For still another reason we think the judgment is wrong. Assuming with plaintiff that, if the money paid upon this illegal assessment came into the possession of the receiver and to that extent augmented or increased the assets of the insolvent estate, plaintiff might be entitled to the appropriate judgment. It is not necessary under the established rule in this jurisdiction that money may not be traced as a trust fund, although it has no earmarks. If the money which plaintiff paid on the illegal assessment to the Sterling bank had been commingled with its funds generally, and afterwards, thus commingled, had come into the hands of the receiver, if, in other respects, this constituted a trust fund which plaintiff is entitled to recover, the fact that the identical money was not in the hands of the receiver is not important. In this case it is alleged in the answer, and admitted by plaintiff, that when this money was paid by the plaintiff to the Sterling bank for the purpose indicated, it was at once transmitted to the National Park Bank and applied upon the indebtedness of the Sterling to the New York bank. This was not a payment *500ratably among creditors, but was a preference in favor of the New York Bank. The money never came into the possession of the receiver. Though this payment to the New York bank may have decreased the total indebtedness of the Sterling bank, the assets of the bank which came into the hands of the receiver were not thereby augmented. The reduction of the Sterling bank’s indebtedness, resulting from the application of plaintiff’s money, did not increase the fund which actually came into the hands of the receiver, and none of it, therefore, increased or swelled the assets that he received, and out of which the creditors must be paid, if at all. None of this money came into the hands or possession of the receiver. The bank did not pay it to the creditors of the bank ratably, but applied all of it in payment of a single debt.

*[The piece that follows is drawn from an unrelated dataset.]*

{"material": "amorphous Tb₁O₀.₉₁N₀.₃₉ on GaAs", "family": "amorphous insulators on silicon, germanium and other cubic channels", "design": {"channel": "GaAs", "host": "Tb", "guest": null, "share": 0.5, "nitrogen": 0.3}, "what": "one periodic stack of amorphous Tb₁O₀.₉₁N₀.₃₉ and GaAs(001), with two interfaces", "formula": "Ga48Tb54As40N24O57", "method": "A stack is periodic, with two abrupt interfaces on GaAs(001), and has no native oxide, interlayer, hydrogen or fixed charge. Both of the channel's faces end in Ga. The insulator has just enough extra anions to take the electrons of the faces' cut bonds. The insulator was melted and quenched between the faces by the learned potential PET-MAD, with every mass set to 25 u, under restraints that keep the channel whole, its back bonds free of anions, the anions apart and the film unpolarised. Then r²SCAN relaxed it for up to about eight steps at one k-point, with the channel's inner planes held, and lined up the two sides by the potentials at their atoms. The insulator's edges are medians over 6 cells of the glass alone, which PET-MAD quenched and r²SCAN relaxed. They are from PBE0 with 1/ε∞ of exact exchange, in one snapshot of PET-MAD's zero-point and 300 K vibrations. The channel's edges are HSE06's at r²SCAN's lattice, with the valence edge raised as spin–orbit coupling raises r²SCAN's. The code is our DFT code, but for the channel's lattice and spin–orbit shift and the glass's ε∞, which are VASP's.", "check_against_measurements": {"summary": "This method failed its check, against internal photoemission from one group on 12 channels and photoemission from seven groups on silicon. Between channels, a change in the insulator's conduction edge over the channel's valence edge was 0.68 eV off (root mean square), where 0.5 was allowed and predicting no change gives 0.70. A change of insulator was 0.69 eV off for electrons, against 0.64, and 0.87 for holes, against 0.92. Without silica, both were about twice as far off as predicting no change. Against internal photoemission, the conduction edges of insulators other than silica lay 0.5 eV too low on silicon, on average, and 0.5 eV too high on germanium. Barriers for holes were 0.7 eV too high on average, and Al₂O₃'s and HfO₂'s on silicon 0.9 to 2.3 eV too high. Nine of the alloy channels weren't compared, SiGe among them. The channel's gap, which the barrier for electrons subtracts, is unchecked, as are the density, the permittivity and the bonds.", "properties": {}}, "known_limit": "Where our DFT code holds a lanthanide's 4f shell in the core, it uses pslibrary's PAW files with an added f projector. That projector was set by agreement with VASP, so a repeat in VASP isn't wholly independent.", "caveats": ["The potential feels no long-range field, and it sets where the ions near the interface end up, and so the interface's dipole. Melting eight pairs again in r²SCAN moved their mean barriers by up to 0.7 eV, and the standard errors leave that out.", "A stack has a gap if r²SCAN gives it over 0.3 eV at its one k-point. The others are averaged in, and the mean is unsound if they are the majority.", "The learned potential treated Tb as Y. DFT has Tb with its 4f shell in the core, so the edges leave out any 4f levels.", "By our own rule, a cell is partly crystallised if its cations' strongest Bragg peak is over half a perfect crystal's. Glassy ones have 0.15 to 0.4 of it, and some lie between.", "The hybrid's gaps of these glasses can miss those of real films by about 2 eV either way. Silica's is 9.9 eV against a measured 8.9 (Afanas'ev and Stesmans, 2000)."], "this_stack": {"electron_barrier_ev": 1.332, "hole_barrier_ev": 0.633, "r2scan_gap_at_one_k_point_ev": 1.297}, "mean_of_all_stacks": {"electron_barrier_ev": 1.064, "hole_barrier_ev": 0.901, "percent_with_a_gap": 80.0}, "partly_crystallised": false, "strongest_bragg_peak_of_the_cations": 0.382, "mean_atom_of_the_channel_faces": {"bonds_to_insulator_anions": 1.812, "bonds_to_insulator_cations": 0.0, "bonds_along_the_face": 0.0, "share_with_under_four_bonds": 0.188}, "largest_force_left_ev_angstrom": 0.081, "quench_ps": 13.8, "structure_from_learned_potential": {"lattice_angstrom": [[11.336, 0.0, 0.0], [0.0, 11.336, 0.0], [0.0, 0.0, 32.444]], "sites_fractional": [["Ga", 0.026, 0.0145, 0.433], ["Ga", 0.2405, 0.2534, 0.4448], ["Ga", 0.9861, 0.4665, 0.4461], ["Ga", 0.2658, 0.7891, 0.4297], ["Ga", 0.4738, 0.9838, 0.4181], ["Ga", 0.7811, 0.2668, 0.4539], ["Ga", 0.5152, 0.5158, 0.4399], ["Ga", 0.7175, 0.7049, 0.443], ["As", 0.1252, 0.3761, 0.3958], ["As", 0.3773, 0.1525, 0.3928], ["As", 0.1211, 0.8781, 0.3866], ["As", 0.3705, 0.6236, 0.3957], ["As", 0.6369, 0.3752, 0.3997], ["As", 0.8748, 0.132, 0.3968], ["As", 0.6387, 0.8727, 0.3943], ["As", 0.8748, 0.6163, 0.3993], ["Ga", 0.0026, 0.2519, 0.3506], ["Ga", 0.2551, 0.0102, 0.3484], ["Ga", 0.9917, 0.7427, 0.3495], ["Ga", 0.2478, 0.5003, 0.3504], ["Ga", 0.5123, 0.2631, 0.35], ["Ga", 0.7555, 0.0047, 0.3498], ["Ga", 0.4998, 0.7472, 0.3504], ["Ga", 0.751, 0.4985, 0.3517], ["As", 0.125, 0.125, 0.3057], ["As", 0.375, 0.375, 0.3057], ["As", 0.125, 0.625, 0.3057], ["As", 0.375, 0.875, 0.3057], ["As", 0.625, 0.125, 0.3057], ["As", 0.875, 0.375, 0.3057], ["As", 0.625, 0.625, 0.3057], ["As", 0.875, 0.875, 0.3057], ["Ga", 0.0, 0.0, 0.2621], ["Ga", 0.25, 0.25, 0.2621], ["Ga", 0.0, 0.5, 0.2621], ["Ga", 0.25, 0.75, 0.2621], ["Ga", 0.5, 0.0, 0.2621], ["Ga", 0.75, 0.25, 0.2621], ["Ga", 0.5, 0.5, 0.2621], ["Ga", 0.75, 0.75, 0.2621], ["As", 0.125, 0.375, 0.2184], ["As", 0.375, 0.125, 0.2184], ["As", 0.125, 0.875, 0.2184], ["As", 0.375, 0.625, 0.2184], ["As", 0.625, 0.375, 0.2184], ["As", 0.875, 0.125, 0.2184], ["As", 0.625, 0.875, 0.2184], ["As", 0.875, 0.625, 0.2184], ["Ga", 0.0, 0.25, 0.1747], ["Ga", 0.25, 0.0, 0.1747], ["Ga", 0.0, 0.75, 0.1747], ["Ga", 0.25, 0.5, 0.1747], ["Ga", 0.5, 0.25, 0.1747], ["Ga", 0.75, 0.0, 0.1747], ["Ga", 0.5, 0.75, 0.1747], ["Ga", 0.75, 0.5, 0.1747], ["As", 0.125, 0.125, 0.131], ["As", 0.375, 0.375, 0.131], ["As", 0.125, 0.625, 0.131], ["As", 0.375, 0.875, 0.131], ["As", 0.625, 0.125, 0.131], ["As", 0.875, 0.375, 0.131], ["As", 0.625, 0.625, 0.131], ["As", 0.875, 0.875, 0.131], ["Ga", 0.9966, 0.0032, 0.0863], ["Ga", 0.2482, 0.2562, 0.0874], ["Ga", 0.0025, 0.4995, 0.0878], ["Ga", 0.2557, 0.7519, 0.085], ["Ga", 0.5039, 0.9942, 0.0867], ["Ga", 0.7541, 0.2439, 0.0863], ["Ga", 0.4966, 0.5086, 0.0853], ["Ga", 0.7457, 0.7474, 0.0868], ["As", 0.1285, 0.383, 0.0422], ["As", 0.3853, 0.1322, 0.0439], ["As", 0.1319, 0.8869, 0.0428], ["As", 0.3712, 0.6284, 0.0354], ["As", 0.6397, 0.3875, 0.0448], ["As", 0.8721, 0.117, 0.0382], ["As", 0.6214, 0.8651, 0.0388], ["As", 0.8798, 0.6291, 0.0436], ["Ga", 0.0059, 0.2551, 0.9984], ["Ga", 0.2105, 0.0648, 0.0095], ["Ga", 0.0078, 0.756, 0.9996], ["Ga", 0.2132, 0.5342, 0.991], ["Ga", 0.5194, 0.2607, 0.0044], ["Ga", 0.7814, 0.9451, 0.9946], ["Ga", 0.4994, 0.7442, 0.986], ["Ga", 0.8165, 0.4533, 0.0068], ["N", 0.9071, 0.8585, 0.9694], ["N", 0.7278, 0.7926, 0.8681], ["O", 0.3658, 0.6393, 0.5294], ["N", 0.1288, 0.1566, 0.9714], ["O", 0.9615, 0.7286, 0.6705], ["N", 0.697, 0.1586, 0.4872], ["O", 0.6352, 0.3421, 0.9012], ["Tb", 0.7348, 0.1567, 0.5639], ["Tb", 0.8164, 0.8882, 0.7776], ["N", 0.9212, 0.2266, 0.5587], ["Tb", 0.0735, 0.8983, 0.6683], ["O", 0.377, 0.1145, 0.8235], ["Tb", 0.0075, 0.7442, 0.4915], ["O", 0.6918, 0.0338, 0.8047], ["N", 0.7284, 0.232, 0.6333], ["N", 0.9897, 0.9679, 0.4892], ["Tb", 0.3222, 0.2526, 0.7798], ["Tb", 0.0488, 0.2093, 0.5068], ["Tb", 0.9695, 0.657, 0.7389], ["Tb", 0.573, 0.1643, 0.6832], ["Tb", 0.2841, 0.5308, 0.7301], ["Tb", 0.8395, 0.0949, 0.6877], ["Tb", 0.7729, 0.7357, 0.9325], ["Tb", 0.3123, 0.6876, 0.5969], ["O", 0.4371, 0.2978, 0.6552], ["Tb", 0.015, 0.2368, 0.6182], ["O", 0.7831, 0.9709, 0.5483], ["Tb", 0.3307, 0.1122, 0.584], ["N", 0.3698, 0.9081, 0.4512], ["O", 0.3916, 0.3769, 0.8776], ["O", 0.9685, 0.2448, 0.6863], ["O", 0.1574, 0.7889, 0.6191], ["N", 0.4479, 0.6024, 0.7609], ["O", 0.2731, 0.5711, 0.6635], ["Tb", 0.293, 0.1583, 0.6826], ["Tb", 0.5264, 0.2514, 0.504], ["Tb", 0.3012, 0.4224, 0.6266], ["Tb", 0.7553, 0.2302, 0.9333], ["Tb", 0.4938, 0.4867, 0.8139], ["O", 0.727, 0.577, 0.57], ["O", 0.4346, 0.3373, 0.9651], ["O", 0.1952, 0.8894, 0.8115], ["Tb", 0.0339, 0.3157, 0.7439], ["Tb", 0.8473, 0.418, 0.5509], ["N", 0.6594, 0.9887, 0.6966], ["Tb", 0.7702, 0.8198, 0.6818], ["Tb", 0.0499, 0.8067, 0.8461], ["O", 0.9413, 0.4726, 0.7245], ["Tb", 0.2239, 0.9706, 0.4988], ["N", 0.0953, 0.644, 0.9707], ["N", 0.8957, 0.1185, 0.9], ["O", 0.8558, 0.5851, 0.9005], ["O", 0.9382, 0.4366, 0.6153], ["Tb", 0.0051, 0.2036, 0.8475], ["Tb", 0.7674, 0.7611, 0.5544], ["Tb", 0.3, 0.981, 0.8647], ["O", 0.686, 0.4859, 0.7892], ["N", 0.2529, 0.4939, 0.9359], ["O", 0.9073, 0.2921, 0.8013], ["O", 0.1862, 0.0112, 0.7071], ["Tb", 0.0952, 0.0006, 0.7669], ["N", 0.7785, 0.7233, 0.7421], ["N", 0.9026, 0.3585, 0.4791], ["Tb", 0.501, 0.2204, 0.8671], ["Tb", 0.7626, 0.9915, 0.8681], ["O", 0.5314, 0.2916, 0.8041], ["Tb", 0.269, 0.2901, 0.9329], ["N", 0.1482, 0.8942, 0.9018], ["O", 0.1456, 0.069, 0.5518], ["O", 0.6638, 0.4981, 0.6686], ["Tb", 0.6323, 0.5966, 0.7311], ["O", 0.4192, 0.8804, 0.7501], ["Tb", 0.9815, 0.9634, 0.5654], ["O", 0.5866, 0.576, 0.8646], ["O", 0.295, 0.4345, 0.7986], ["Tb", 0.0218, 0.0045, 0.9373], ["Tb", 0.5531, 0.5448, 0.5338], ["Tb", 0.2354, 0.4917, 0.8602], ["O", 0.658, 0.3617, 0.5432], ["O", 0.9518, 0.9723, 0.8222], ["O", 0.372, 0.9345, 0.5455], ["O", 0.4526, 0.7853, 0.6245], ["O", 0.5735, 0.7752, 0.5468], ["O", 0.7317, 0.251, 0.721], ["Tb", 0.8202, 0.3897, 0.6718], ["Tb", 0.5965, 0.6419, 0.6268], ["O", 0.4251, 0.8302, 0.9407], ["Tb", 0.4451, 0.7845, 0.4995], ["O", 0.5933, 0.7311, 0.6861], ["O", 0.6229, 0.1587, 0.9783], ["O", 0.9291, 0.7102, 0.8064], ["O", 0.8058, 0.7837, 0.4838], ["Tb", 0.535, 0.9257, 0.5895], ["N", 0.9355, 0.9483, 0.725], ["N", 0.2321, 0.299, 0.5006], ["O", 0.0698, 0.5565, 0.4851], ["O", 0.9691, 0.0303, 0.632], ["O", 0.1063, 0.344, 0.8835], ["O", 0.6227, 0.0966, 0.8951], ["O", 0.4475, 0.8824, 0.8377], ["O", 0.2097, 0.2363, 0.6232], ["O", 0.3731, 0.118, 0.9112], ["Tb", 0.7203, 0.2958, 0.784], ["O", 0.6885, 0.9208, 0.9457], ["O", 0.4313, 0.1479, 0.7342], ["O", 0.1744,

The application for supersedeas is denied and the judgment of the district court must be, and hereby is, reversed and the cause remanded with instructions to vacate the same and, in lieu thereof, to enter a judgment against the bank awarding plaintiff the amount of his claim, to be paid by the receiver, if at all, only out of the remaining assets, if any, after the general creditors, including the depositors, are paid in full, and ratably out of such remaining assets with other paying stockholders of such assessment, if any, as against the non-paying shareholders.